You realize that raising wages could reduce or possibly eliminate the "bad part of town" problem.
No it doesn't. If a fast food worker earns 25% of a CPA who earns 50% of a doctor, it doesn't make a difference if the salaries are $20,000 / $80,000 / $160,000 or $50,000 / $200,000 / $400,000. Inflation will
always follow an increase in wages for the bottom earners such that, no matter how much they make in nominal wages, there will always be a bad part of town.
In that case, there should be no cast members and the parks should fail. As you know, "A and B" should never be an option. We've all been there, we've all been poor living in a dump and trying to get out of it.
Yes, we've
been there -- past tense. And we're not there now. We rose up because of what we did, not because we begged others to do for us.
It's an unnecessary struggle, one created by business and the government to keep people from being the best that they can be.
No. It's absolutely a necessary struggle, one that's existed since the dawn of time. If not for businesses, you'd make zero in wages, let alone a "living wage." I'm not a victim and neither are you and neither are the people slinging popcorn on Main Street. I'm so sick of people blaming Barack Obama and Rush Limbaugh and the Federal Reserve and Bob Iger for their problems. Go out and make it happen. Make yourself indispensable. Don't be a supporting actor in the movie of your life.

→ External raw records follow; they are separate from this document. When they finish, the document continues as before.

gamma-Ni2SiO4, substitutional Sb impurity at the Ni site (Sb_Ni), on 1 of 8 sublattice sites by PBE → substitution energy 1.43 eV
Na3CuO2 (No. 72), neutral Cu-site vacancy (V_Cu), calculated in a cell of 24 atoms by PBE+U → net spin moment of the cell 1 μB, largest spin moment on one atom 0.237 μB
ordered PdSi0.25Ge0.75 (No. 107) by LDA → density of states within about 0.4 eV of the Fermi level 0.260 states/eV per atom
ordered Ba0.75Sr0.25O (No. 221) by PBE → lattice constant a 5.509 Å
CrSb2 (Pnnm) by LDA (remark: not the ground state) → density of states within about 0.4 eV of the Fermi level 0.464 states/eV per atom, spin polarisation near the Fermi level -6.08 %, largest spin moment on one atom 3.321 μB; vs measured: ordered moment 1.9 μB (orthorhombic marcasite, for Cr, neutron diffraction)
tetragonal YOCl (100) surface (No. 129), 5.9 Å thin film by LDA (remark: doubtful: it includes the strain energy of another functional's geometry) → surface energy 1.31 J/m2
Pb4HfZr3O12 (I4mm) by PBE → hole mass (harmonic mean over directions) 0.542 m_e
2H-NbS2, 2D sheet, 1 monolayer by PBE+SOC → work function 6.06 eV
SnGeSi2O8 (No. 6) by rigid-ion Morse (force field) → volume 9.5 Å³/atom
CoNiCu2 (110) surface (No. 47), 6.1 Å thin film by EAM (force field) → surface energy 1.66 J/m2
Al5GaN6 (No. 157) by r2SCAN → calculated band gap 4.40 eV
MnP-type ZrTe (100) surface, 11.1 Å thin film by rVV10 → surface energy 1.40 J/m2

I don't think you realize you're devaluing yourself and everyone around you by arguing that people at the bottom shouldn't earn more and that their income shouldn't follow inflation and other cost of living increases. What you're effectively saying is that you're only worth what you currently earn and they're worth all that they currently earn.
Exactly the opposite. You're the one devaluing the folks at the bottom by saying they're stuck there. You want to make the basement nice and cozy because you think people are incapable of getting out of the basement once they're there. I want to give them a ladder so they can start climbing out of the basement. Benjamin Franklin said, "I am for doing good to the poor, but...I think the best way of doing good to the poor, is not making them easy in poverty, but leading or driving them out of it. I observed...that the more public provisions were made for the poor, the less they provided for themselves, and of course became poorer. And, on the contrary, the less was done for them, the more they did for themselves, and became richer."
If you make $15, and they make $8.50 an hour your indirect argument is that you are only worth $15 because they are only worth $8.50.
Your economic value is not the same as your value as a person. I'm worth $XX,000 per year because that's what an employer is willing to pay me. That's what "worth" means; willingness to pay. If nobody is willing to pay you more than $8.50 an hour, then that's exactly what you're worth in economic terms. That has nothing to do with your value as a father, son, softball coach, or husband, as those things are obviously immeasurable but make up the bulk of what you're worth as a human being.
You're making an assumption that apartments would cost more because people earn more but the fact of the matter is that rent is going up either way, but increases to income at the bottom and in the middle aren't.
Rent would go up more. I'm not going to debate the economic theory of wage-push inflation, but it's real. Higher-than-market wages cause two things: unemployment and inflation.
http://www.scpr.org/news/2015/05/21/51883/minimum-wage-hike-could-increase-la-rents-economis/
It's not a problem for me, but I can already see it as a problem for my kids. The gap is so large now that unless you come out of school as a high earner you can't make it anymore.
There's the victim mentality again. Nobody is going to succeed if they give up before they start because they're convinced the cards are stacked against them.
Unfortunately, we have a large population of people who don't get that arguing against raising income levels to a more reasonable basic livable level is hurting themselves as much as everyone else around them because it keeps their own wages down.
It keeps wages down in
nominal terms, not in
real terms. Everyone making 25% more money isn't any good if everything is 25% more expensive. That leaves everyone right back where they started.